Posted: 18th March 2009 by Brad Brisco in Missional, Theology

I just finished reading “The Doctrine of the Holy Spirit”  by Hendrikus Berkhof. Here is a powerful quote taken from a section titled “The Theological Neglect of the Mission.”

In Roman Catholic theology, the Spirit is mainly the soul and sustainer of the church. In Protestant theology he is mainly the awakener of individual spiritual life in justification and . So the spirit is either institutionalized or individualized. And both of these opposite approaches are conceived in a common pattern of an introverted and static pneumatology.
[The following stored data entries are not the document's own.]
r2SCAN gives intermetallic Ni4IrCu3 [No. 13] a formation energy of 0.06 eV/atom.
r2SCAN gives intermetallic Ru4Ir3 [No. 176] a formation energy of -0.04 eV/atom.
r²SCAN+rVV10 predicts that Rb2NbCl6 (rubidium niobium chloride) [No. 139] has a formation energy of -2.01 eV/atom. In experiments on Rb2NbCl6 (Fm-3m), the formation enthalpy is -1619 kJ/mol.
r2SCAN gives ScY3C2Te2 [No. 156] a formation energy of -1.06 eV/atom.
r2SCAN predicts that Ti4GeN2S [No. 187] has a formation energy of -1.52 eV/atom.
r2SCAN gives intermetallic ScPdSn [No. 189] a formation energy of -0.81 eV/atom.
r2SCAN gives Ta3C2 [R-3c] a formation energy of -0.65 eV/atom.
r2SCAN gives BaTaVO6 (barium tantalum vanadium oxide) [No. 143] a formation energy of -3.00 eV/atom.
r2SCAN predicts that intermetallic Mg3Sn2 [No. 167] has a formation energy of -0.15 eV/atom.
r2SCAN gives Ti2Nb3Pd [P-1] a formation energy of -0.13 eV/atom.
r²SCAN+rVV10 predicts that C12H19Cl3N2O [P1] has a formation energy of -0.25 eV/atom.
r2SCAN gives intermetallic Pd2Cu8Zn [No. 2] a formation energy of -0.10 eV/atom.
r²SCAN+rVV10 predicts that C5H7N3O2S [No. 14] has a formation energy of -0.09 eV/atom.
r2SCAN gives intermetallic Sr3ZnIn3 [No. 12] a formation energy of -0.49 eV/atom.
r2SCAN predicts that MnPtSi (manganese platinum silicide) [No. 187] has a formation energy of -0.59 eV/atom.
r2SCAN predicts that Li3CuP3 (lithium copper phosphide) [No. 12] has a formation energy of -0.56 eV/atom.
r2SCAN predicts that BiCs3Sb2O6 [No. 164] has a formation energy of -1.57 eV/atom.
r²SCAN+rVV10 predicts that Sn2SbSe [No. 99] has a formation energy of -0.21 eV/atom.
r2SCAN gives intermetallic Mn2Pt9Bi [No. 123] a formation energy of -0.35 eV/atom.
r²SCAN+U predicts that NpO2H2Cl [No. 11] has a formation energy of -2.18 eV/atom.
r2SCAN gives MgAgAu6 [P-6m2] a formation energy of -0.22 eV/atom.
r2SCAN predicts that Sr2Rh4AgSb3 (strontium rhodium silver antimonide) [No. 115] has a formation energy of -0.66 eV/atom.
r2SCAN predicts that Ti2Fe3Si4 (titanium iron silicide) [No. 64] has a formation energy of -0.48 eV/atom.
r²SCAN+U gives Fe2Cu4Y2Sr4O15 [No. 69] a formation energy of -2.24 eV/atom.
r2SCAN gives Mg2HfZr [P4mm] a formation energy of -0.01 eV/atom.
r2SCAN predicts that CdCo2Se4 (cadmium cobalt selenide) [No. 227] has a formation energy of -0.41 eV/atom.
r²SCAN+rVV10 gives K2SeCl8 [No. 12] a formation energy of -1.09 eV/atom.
r2SCAN gives LaMn4Si2 (lanthanum manganese silicide) [No. 65] a formation energy of -0.41 eV/atom.
r²SCAN+rVV10 predicts that Cs2Ce2ScS6 (cesium cerium scandium sulfide) [No. 12] has a formation energy of -2.06 eV/atom.
r2SCAN gives K2BO3 [No. 194] a formation energy of -2.01 eV/atom.
r2SCAN predicts that intermetallic Ta2Ru3 [No. 139] has a formation energy of -0.30 eV/atom.
r2SCAN predicts that intermetallic MgAu6Sn [No. 123] has a formation energy of -0.18 eV/atom.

The Spirit in this way is the builder of the church and the edifier of the faithful, but not the great mover and driving power on the way from the One to the many, from Christ to the world.

In one of the very rare theological works on the relation between the Spirit and mission, the American missionary Harry R. Boer writes: “Much has been written about the work of the Holy Spirit in the salvation of men, but very little about his crucial significance for the missionary witness of the Church.”

This situation is probably to the detriment of the mission, but surely to the detriment of theology, which suffers a great impoverishment indeed in that it is oriented to situations far more than to movements. In neglecting rather than reflecting the great movement of the Spirit, it distorts the whole content of faith and is an accomplice to the individualistic and institutionalistic introversion and egotism still found in the churches of today.

– Hendrikus Berkhof in The Doctrine of the Holy Spirit

  1. Well said. I wonder though, whether contemplative theology (if there really is such a thing) has been overlooked in this vein as well? Surely the question, “what is God up to here?” guides us in a broader understanding of God’s work in the world through His Spirit than the limitations of the institution and the individual!?